### Work request
In the entries below, find every line holding the string "gaseous" and collect it.
(Beginning of Data records)
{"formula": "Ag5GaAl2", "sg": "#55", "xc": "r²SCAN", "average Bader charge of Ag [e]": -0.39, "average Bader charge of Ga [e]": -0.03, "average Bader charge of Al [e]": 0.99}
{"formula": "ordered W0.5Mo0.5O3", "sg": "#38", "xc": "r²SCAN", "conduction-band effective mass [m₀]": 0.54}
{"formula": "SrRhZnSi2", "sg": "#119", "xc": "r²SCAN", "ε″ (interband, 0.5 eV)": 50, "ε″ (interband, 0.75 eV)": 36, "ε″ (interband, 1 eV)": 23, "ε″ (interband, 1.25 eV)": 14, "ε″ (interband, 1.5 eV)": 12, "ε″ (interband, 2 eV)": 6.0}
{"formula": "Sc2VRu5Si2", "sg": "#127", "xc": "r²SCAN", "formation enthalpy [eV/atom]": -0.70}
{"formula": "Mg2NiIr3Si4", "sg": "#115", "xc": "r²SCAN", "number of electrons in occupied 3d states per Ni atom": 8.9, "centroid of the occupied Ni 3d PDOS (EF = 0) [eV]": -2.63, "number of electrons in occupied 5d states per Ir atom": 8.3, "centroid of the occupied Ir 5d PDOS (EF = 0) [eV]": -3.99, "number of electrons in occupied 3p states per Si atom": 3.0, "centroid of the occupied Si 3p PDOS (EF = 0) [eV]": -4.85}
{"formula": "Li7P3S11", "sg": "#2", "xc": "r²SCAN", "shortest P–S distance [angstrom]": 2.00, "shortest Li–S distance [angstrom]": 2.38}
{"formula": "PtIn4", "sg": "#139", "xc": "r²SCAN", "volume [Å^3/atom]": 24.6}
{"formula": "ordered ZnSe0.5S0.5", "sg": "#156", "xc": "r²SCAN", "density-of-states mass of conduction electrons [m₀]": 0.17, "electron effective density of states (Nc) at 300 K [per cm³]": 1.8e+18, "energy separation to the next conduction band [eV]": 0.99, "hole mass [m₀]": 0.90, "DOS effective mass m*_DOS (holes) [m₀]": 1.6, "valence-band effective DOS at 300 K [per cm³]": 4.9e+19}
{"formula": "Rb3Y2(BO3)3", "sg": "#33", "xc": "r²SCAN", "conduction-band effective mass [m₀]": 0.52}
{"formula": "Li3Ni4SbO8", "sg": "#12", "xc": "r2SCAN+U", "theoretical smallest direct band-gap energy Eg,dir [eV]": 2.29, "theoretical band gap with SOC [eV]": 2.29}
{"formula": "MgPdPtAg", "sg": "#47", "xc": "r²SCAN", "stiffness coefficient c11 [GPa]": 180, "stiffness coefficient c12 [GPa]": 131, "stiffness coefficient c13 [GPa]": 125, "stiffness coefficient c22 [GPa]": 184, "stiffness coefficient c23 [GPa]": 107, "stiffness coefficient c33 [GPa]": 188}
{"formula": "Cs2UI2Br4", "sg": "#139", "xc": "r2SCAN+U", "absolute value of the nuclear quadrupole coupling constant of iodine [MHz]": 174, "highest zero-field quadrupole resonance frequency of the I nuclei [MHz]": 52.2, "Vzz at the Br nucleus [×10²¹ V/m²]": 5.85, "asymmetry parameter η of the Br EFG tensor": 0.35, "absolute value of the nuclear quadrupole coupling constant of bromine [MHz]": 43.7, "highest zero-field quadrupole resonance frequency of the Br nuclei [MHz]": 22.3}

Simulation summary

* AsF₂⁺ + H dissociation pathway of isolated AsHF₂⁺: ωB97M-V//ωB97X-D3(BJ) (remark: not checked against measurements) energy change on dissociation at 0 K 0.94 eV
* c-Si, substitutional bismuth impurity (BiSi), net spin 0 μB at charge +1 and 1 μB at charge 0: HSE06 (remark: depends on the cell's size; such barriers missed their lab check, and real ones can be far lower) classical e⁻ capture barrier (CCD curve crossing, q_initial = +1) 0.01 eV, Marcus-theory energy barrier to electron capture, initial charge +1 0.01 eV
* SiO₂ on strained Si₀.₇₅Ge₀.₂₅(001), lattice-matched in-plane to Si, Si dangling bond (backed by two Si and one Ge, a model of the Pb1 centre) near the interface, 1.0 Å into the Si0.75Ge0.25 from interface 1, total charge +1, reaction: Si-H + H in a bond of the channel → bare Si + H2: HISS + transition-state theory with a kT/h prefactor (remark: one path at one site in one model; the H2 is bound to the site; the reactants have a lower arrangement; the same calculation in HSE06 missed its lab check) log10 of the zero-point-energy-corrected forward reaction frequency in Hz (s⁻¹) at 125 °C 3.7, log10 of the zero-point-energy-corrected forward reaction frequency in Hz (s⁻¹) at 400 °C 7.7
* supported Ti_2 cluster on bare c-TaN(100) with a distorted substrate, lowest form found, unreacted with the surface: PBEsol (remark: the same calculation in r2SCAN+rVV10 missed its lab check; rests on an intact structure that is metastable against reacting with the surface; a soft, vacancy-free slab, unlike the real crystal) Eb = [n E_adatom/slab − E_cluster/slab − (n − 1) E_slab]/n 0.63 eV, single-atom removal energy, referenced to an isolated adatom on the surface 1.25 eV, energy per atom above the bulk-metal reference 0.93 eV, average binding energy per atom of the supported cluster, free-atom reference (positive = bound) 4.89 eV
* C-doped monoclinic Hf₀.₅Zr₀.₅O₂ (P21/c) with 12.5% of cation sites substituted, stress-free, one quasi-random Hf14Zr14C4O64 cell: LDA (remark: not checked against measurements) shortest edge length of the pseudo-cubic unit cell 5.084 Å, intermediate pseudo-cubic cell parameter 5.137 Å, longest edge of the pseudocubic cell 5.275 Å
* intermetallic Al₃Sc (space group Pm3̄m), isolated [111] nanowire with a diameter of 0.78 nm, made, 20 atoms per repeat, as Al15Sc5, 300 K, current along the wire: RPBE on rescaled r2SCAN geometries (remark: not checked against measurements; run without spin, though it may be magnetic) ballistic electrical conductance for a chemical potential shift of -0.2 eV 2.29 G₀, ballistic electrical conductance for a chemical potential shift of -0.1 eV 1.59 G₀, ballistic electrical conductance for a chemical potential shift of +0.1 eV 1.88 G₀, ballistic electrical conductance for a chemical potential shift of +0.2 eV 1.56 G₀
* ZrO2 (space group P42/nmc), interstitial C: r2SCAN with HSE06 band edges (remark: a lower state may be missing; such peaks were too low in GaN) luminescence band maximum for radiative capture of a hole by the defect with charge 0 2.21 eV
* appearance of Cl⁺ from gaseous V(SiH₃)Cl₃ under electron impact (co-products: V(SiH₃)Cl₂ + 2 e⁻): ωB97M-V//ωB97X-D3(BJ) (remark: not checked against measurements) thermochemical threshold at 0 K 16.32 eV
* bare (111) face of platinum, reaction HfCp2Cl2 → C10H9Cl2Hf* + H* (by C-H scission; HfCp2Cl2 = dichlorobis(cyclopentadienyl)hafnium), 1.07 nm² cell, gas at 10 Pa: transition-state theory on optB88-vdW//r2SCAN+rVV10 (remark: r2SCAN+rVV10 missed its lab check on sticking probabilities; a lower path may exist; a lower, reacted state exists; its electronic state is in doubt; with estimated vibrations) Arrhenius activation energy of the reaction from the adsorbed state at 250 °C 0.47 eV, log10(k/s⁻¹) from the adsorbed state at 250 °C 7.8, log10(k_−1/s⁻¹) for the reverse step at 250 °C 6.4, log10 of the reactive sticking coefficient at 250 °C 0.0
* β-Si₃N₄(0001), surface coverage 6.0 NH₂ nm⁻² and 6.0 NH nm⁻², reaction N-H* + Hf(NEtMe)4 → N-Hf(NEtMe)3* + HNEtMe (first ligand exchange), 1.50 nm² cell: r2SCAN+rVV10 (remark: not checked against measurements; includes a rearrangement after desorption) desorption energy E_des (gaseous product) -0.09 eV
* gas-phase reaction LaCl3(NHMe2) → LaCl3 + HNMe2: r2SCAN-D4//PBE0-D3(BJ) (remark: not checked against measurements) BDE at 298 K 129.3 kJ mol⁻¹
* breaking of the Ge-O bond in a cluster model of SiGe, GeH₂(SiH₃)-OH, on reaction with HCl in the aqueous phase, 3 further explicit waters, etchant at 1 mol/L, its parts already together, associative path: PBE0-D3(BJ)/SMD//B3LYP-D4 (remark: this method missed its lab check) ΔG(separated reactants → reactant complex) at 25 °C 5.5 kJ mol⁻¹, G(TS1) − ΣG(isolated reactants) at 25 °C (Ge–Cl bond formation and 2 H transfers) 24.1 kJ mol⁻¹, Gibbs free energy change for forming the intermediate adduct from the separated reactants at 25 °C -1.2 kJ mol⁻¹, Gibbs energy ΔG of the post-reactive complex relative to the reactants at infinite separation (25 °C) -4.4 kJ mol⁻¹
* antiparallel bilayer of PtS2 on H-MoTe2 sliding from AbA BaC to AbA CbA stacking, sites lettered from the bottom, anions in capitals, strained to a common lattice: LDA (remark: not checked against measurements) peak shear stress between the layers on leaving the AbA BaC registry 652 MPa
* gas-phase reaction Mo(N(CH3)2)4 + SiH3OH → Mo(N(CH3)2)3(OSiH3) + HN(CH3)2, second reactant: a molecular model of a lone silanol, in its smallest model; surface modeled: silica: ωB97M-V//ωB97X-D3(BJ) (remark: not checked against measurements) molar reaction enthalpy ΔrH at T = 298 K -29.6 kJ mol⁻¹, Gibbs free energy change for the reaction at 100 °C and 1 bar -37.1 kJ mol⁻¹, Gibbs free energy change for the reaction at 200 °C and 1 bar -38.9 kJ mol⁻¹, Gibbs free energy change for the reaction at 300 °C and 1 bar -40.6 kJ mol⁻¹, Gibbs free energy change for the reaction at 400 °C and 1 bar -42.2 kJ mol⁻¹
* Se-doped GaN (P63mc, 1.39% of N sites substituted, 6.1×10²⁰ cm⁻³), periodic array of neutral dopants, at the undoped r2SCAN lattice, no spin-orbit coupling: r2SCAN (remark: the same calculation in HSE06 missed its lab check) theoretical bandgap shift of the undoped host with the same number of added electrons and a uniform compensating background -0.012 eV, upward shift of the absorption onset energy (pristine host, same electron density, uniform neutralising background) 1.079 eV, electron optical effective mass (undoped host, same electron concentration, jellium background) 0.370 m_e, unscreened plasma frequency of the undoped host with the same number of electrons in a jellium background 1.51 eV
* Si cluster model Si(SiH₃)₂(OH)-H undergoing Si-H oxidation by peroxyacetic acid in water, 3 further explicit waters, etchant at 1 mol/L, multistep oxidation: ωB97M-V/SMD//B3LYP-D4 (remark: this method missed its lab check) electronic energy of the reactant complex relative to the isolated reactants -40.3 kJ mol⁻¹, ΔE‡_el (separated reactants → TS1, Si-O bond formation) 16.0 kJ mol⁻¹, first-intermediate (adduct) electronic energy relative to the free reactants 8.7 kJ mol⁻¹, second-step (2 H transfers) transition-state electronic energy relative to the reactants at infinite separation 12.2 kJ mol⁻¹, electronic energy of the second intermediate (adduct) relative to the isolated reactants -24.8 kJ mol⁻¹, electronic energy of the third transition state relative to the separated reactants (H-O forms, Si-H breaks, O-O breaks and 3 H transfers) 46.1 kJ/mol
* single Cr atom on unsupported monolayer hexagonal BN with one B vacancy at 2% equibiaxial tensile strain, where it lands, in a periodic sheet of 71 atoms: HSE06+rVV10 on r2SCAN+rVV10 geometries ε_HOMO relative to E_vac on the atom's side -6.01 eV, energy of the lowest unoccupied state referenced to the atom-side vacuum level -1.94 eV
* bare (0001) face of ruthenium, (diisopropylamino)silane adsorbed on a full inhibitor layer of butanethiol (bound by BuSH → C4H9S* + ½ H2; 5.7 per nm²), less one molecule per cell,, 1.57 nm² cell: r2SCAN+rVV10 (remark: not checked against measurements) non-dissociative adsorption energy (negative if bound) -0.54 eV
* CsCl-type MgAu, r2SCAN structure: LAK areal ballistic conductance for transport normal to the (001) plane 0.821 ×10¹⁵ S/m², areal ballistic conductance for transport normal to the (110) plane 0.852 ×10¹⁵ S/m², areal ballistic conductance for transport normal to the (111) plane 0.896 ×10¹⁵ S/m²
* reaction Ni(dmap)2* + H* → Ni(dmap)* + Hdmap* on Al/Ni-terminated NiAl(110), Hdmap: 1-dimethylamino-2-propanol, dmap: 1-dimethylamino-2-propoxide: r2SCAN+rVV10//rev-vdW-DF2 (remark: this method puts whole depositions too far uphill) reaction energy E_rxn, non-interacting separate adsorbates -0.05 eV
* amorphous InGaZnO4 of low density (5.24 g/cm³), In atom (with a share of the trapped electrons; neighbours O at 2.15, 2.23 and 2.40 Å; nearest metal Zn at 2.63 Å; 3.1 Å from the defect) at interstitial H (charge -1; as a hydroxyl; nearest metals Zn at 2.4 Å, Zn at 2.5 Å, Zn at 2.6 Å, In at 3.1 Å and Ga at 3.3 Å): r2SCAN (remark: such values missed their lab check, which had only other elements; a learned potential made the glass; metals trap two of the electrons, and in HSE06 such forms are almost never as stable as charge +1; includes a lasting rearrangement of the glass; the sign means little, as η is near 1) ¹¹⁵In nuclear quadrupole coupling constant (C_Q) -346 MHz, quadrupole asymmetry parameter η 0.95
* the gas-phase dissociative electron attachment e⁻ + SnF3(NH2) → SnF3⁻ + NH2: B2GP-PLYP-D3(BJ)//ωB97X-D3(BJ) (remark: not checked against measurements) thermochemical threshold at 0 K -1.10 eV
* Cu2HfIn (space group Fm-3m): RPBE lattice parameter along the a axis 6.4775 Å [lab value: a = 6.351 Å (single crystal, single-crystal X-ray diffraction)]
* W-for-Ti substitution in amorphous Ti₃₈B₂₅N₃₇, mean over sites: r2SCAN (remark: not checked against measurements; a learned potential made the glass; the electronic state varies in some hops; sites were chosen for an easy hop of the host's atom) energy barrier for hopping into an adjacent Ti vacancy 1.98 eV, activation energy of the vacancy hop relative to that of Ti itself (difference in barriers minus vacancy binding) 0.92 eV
(End of Data records)
### Answer to the exercise
* appearance of Cl⁺ from gaseous V(SiH₃)Cl₃ under electron impact (co-products: V(SiH₃)Cl₂ + 2 e⁻): ωB97M-V//ωB97X-D3(BJ) (remark: not checked against measurements) thermochemical threshold at 0 K 16.32 eV
* β-Si₃N₄(0001), surface coverage 6.0 NH₂ nm⁻² and 6.0 NH nm⁻², reaction N-H* + Hf(NEtMe)4 → N-Hf(NEtMe)3* + HNEtMe (first ligand exchange), 1.50 nm² cell: r2SCAN+rVV10 (remark: not checked against measurements; includes a rearrangement after desorption) desorption energy E_des (gaseous product) -0.09 eV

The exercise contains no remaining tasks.